When to keep the default topology

Start with the default topology when:

  • the repository is small or moderate in size
  • ingest is occasional rather than continuous
  • you want the simplest deployment and operational model
  • queue wait stays low under expected load
  • the database has enough headroom for both Drupal traffic and SQL-backed transport work

This is the recommended starting point for most new installations.

Scaling option 1: move heavy execution to external services

Derivative and indexing workers can coordinate work while delegating the heavyweight processing itself to external services.

This is useful when:

  • image, video, OCR, or media processing is CPU-intensive
  • command-mode derivative runners consume too much memory inside the Drupal deployment
  • you want to isolate worker orchestration from service-specific compute spikes

In Islandora Events, this usually means keeping the worker in the Drupal deployment while configuring the execution strategy so the heavy work happens outside the Drupal container or host.

Command and HTTP execution models

Islandora Events supports multiple worker execution definitions:

  • execution_mode: command runs an approved local command, often through a scyllaridae wrapper and service-specific config
  • execution_mode: http calls a remote service endpoint directly

Those execution definitions are transport-independent.

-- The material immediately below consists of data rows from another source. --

Formula & Space group & Functional & Maximum plasma frequency [eV] \\
\hline
barium strontium calcium fluoride (Ba$_{7}$SrCa$_{8}$F$_{16}$) & Fmmm, no. 69 & ML-r2SCAN+U & 1.73 \\
Hf8Zr21FeTe2Pt42 & P6322 & ML-DFT-r2SCAN & 2.89 \\
YbScIn$_{2}$Rh$_{6}$S$_{4}$ & R$\bar{3}$m, no. 166 & ML-DFT-r2SCAN & 1.93 \\
Sr$_{4}$Nb$_{3}$VPtRh$_{3}$ & Pmm2, no. 25 & ML-DFT-r2SCAN & 2.76 \\
CaCu$_{2}$Al$_{2}$ intermetallic & I4/mmm, no. 139 & ML-DFT-r2SCAN & 7.03 \\
Zr2Ni2Pd2InAl & P-4m2 & ML-DFT-r2SCAN & 4.18 \\
BaCaAu intermetallic & C2/m, no. 12 & ML-r2SCAN+rVV10 & 3.27 \\
La3Ir5B & Imma & ML-DFT-r2SCAN & 3.15 \\
La$_{2}$AuIn$_{8}$ intermetallic & P4/mmm, no. 123 & ML-DFT-r2SCAN & 4.87 \\
scandium nickel ruthenium boride (Sc$_{2}$Ni$_{3}$Ru$_{3}$B$_{4}$) & P2/m, no. 10 & ML-DFT-r2SCAN & 4.27 \\
lanthanum palladium gallium germanide (LaPdGa$_{3}$Ge) & I4mm, no. 107 & ML-DFT-r2SCAN & 4.86 \\
TbMn6Ge6 & P6/mmm & ML-DFT-r2SCAN & 2.39 \\
strontium zirconium chromium oxide (SrZrCr$_{2}$O$_{8}$) & Immm, no. 71 & ML-DFT-r2SCAN & 0.89 \\
CaSrAu & P-62m & ML-DFT-r2SCAN & 3.17 \\
Hf8Nb3VIr8 & P3m1 & ML-DFT-r2SCAN & 3.15 \\
YNiGeAs$_{3}$ & P$\bar{3}$m1, no. 164 & ML-DFT-r2SCAN & 3.54 \\
Ba2Mg2Al3Te3Au4 & P4/mmm & ML-r2SCAN+rVV10 & 4.23 \\
FeCoHf6 & C2/m & ML-DFT-r2SCAN & 2.90 \\
Bi4CuSe7 & P-3m1 & ML-r2SCAN+rVV10 & 1.63 \\
La$_{2}$NiAl$_{8}$ intermetallic & P4/mmm, no. 123 & ML-DFT-r2SCAN & 5.09 \\
niobium chromium boride (NbCrB$_{3}$) & Cmcm, no. 63 & ML-DFT-r2SCAN & 3.17 \\
Ti$_{2}$AlV$_{2}$SbC$_{2}$ & Imm2, no. 44 & ML-DFT-r2SCAN & 2.88 \\
O$_{2}$LaGa$_{6}$ & P6/mmm, no. 191 & ML-DFT-r2SCAN & 6.06 \\
Y$_{3}$PdAg$_{2}$In$_{3}$ intermetallic & P$\bar{6}$2m, no. 189 & ML-DFT-r2SCAN & 5.08 \\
# A fitted model's guesses for real and hypothetical materials (not simulated directly)

| compound | symmetry | theory | lowest plasmon energy [eV] |
|---|---|---|---|
| Li2Rh2Zn3 | C2/m | ML-r²SCAN | 12.1 |
| LuCoC | P4/mmm | ML-r²SCAN | 16.6 |
| Sr4HfZn10In8Sn2 | P-4m2 | ML-r²SCAN | 11.6 |
| Ti5SiRh4 | P4/mmm | ML-r²SCAN | 12.9 |
| Pt9ZnSb2 | P4/mmm | ML-r²SCAN | 21.3 |
| Ba5H4S2 | R-3m | ML-r2SCAN+rVV10 | 2.1 |
| AgPd2Se3 | P-3m1 | ML-r²SCAN | 17.2 |
| Pr5Ca3Ta2 | I213 | ML-r²SCAN | 10.7 |
| Fe3Sb2 | P-4m2 | ML-r²SCAN | 17.4 |
| MnRh5Ge2 | I4/mmm | ML-r²SCAN | 20.2 |
| CaBi4Se5 | I4/m | ML-r2SCAN+rVV10 | 5.1 |
| La2Ni4AlGa3 | P-4m2 | ML-r²SCAN | 13.5 |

tetragonal MgCoRh4Sn2 (P4/mmm, No. 123) | ML-r²SCAN | atomization energy per atom with SOC 4.62 eV atom⁻¹
monoclinic YHf2TaC4 (P2/m, No. 10) | ML-r²SCAN | atomization energy per atom with SOC 7.54 eV atom⁻¹
monoclinic Ca2Mn2Co (C2/m, No. 12) | ML-r²SCAN | atomization energy per atom with SOC 2.98 eV atom⁻¹
tetragonal Ba2CrTe2F2 (P-4m2, No. 115) | ML-r2SCAN+rVV10 | atomization energy per atom with SOC 4.61 eV atom⁻¹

| compound | symmetry | method | remark | result |
|---|---|---|---|---|
| AlIn12O13 | R-3 | ML-r2SCAN | - | formation energy -1.6 eV/atom |
| RuAl(110) on BaO-ended BaZrO3(001) (cubic perovskite structure) | - | ML-r²SCAN+rVV10 with HSE06 band edges | - | E_c − E_F at the interface 1.7 eV |
| film of Mo(110) on TaN-terminated Ta2N(−12−11) | - | ML-r²SCAN+rVV10 | this method failed a lab check | interface separation energy 4.7 J/m² |
| two-layer CaBr2O4 slab | - | ML-r²SCAN+rVV10 | this method failed a lab check | separation energy per unit area 0.36 J/m² |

You can keep the SQL transport in the Drupal database while still moving derivative processing to remote services.

Example: move Homarus or FFmpeg-style work out of the Drupal container

The diagram below shows the same worker flow, but with the expensive derivative step executed by an external service instead of inside the Drupal deployment.

flowchart TD
    drupal([Islandora Drupal Website])

    drupal e1@-->|queues derivative job + ledger record| messenger

    subgraph runtime[Drupal Messenger Runtime]
        messenger[Symfony Messenger + sm_ledger]
        worker[Derivative Worker]
        messenger e2@-->|worker receives derivative message| worker
    end

    subgraph external[External derivative services]
        homarus[Homarus]
        ffmpeg[FFmpeg-style media service]
    end

    worker e3@-->|HTTP or command execution definition| homarus
    worker -->|HTTP or command execution definition| ffmpeg

    homarus e4@-.->|derivative streamed back| worker
    ffmpeg -.->|derivative streamed back| worker
    worker e5@-.->|worker saves derivative + updates ledger| drupal

    class e1 flow0;
    class e2 flow1;
    class e3 flow2;
    class e4 flow3;
    class e5 flow4;

What scales out in this topology

  • derivative or indexing compute shifts away from the Drupal deployment
  • worker coordination, routing, and ledger projection remain in Drupal
  • the Messenger transport backend stays the same unless changed separately

Tradeoffs

  • reduces CPU and memory pressure on the Drupal deployment
  • keeps deployment simpler than introducing a new transport backend
  • still leaves transport load and queue persistence in the Drupal database
  • still requires enough Drupal-side capacity for worker processes and ledger writes

Scaling option 2: move the Messenger transport backend out of the Drupal database

The second scaling lever is the transport backend.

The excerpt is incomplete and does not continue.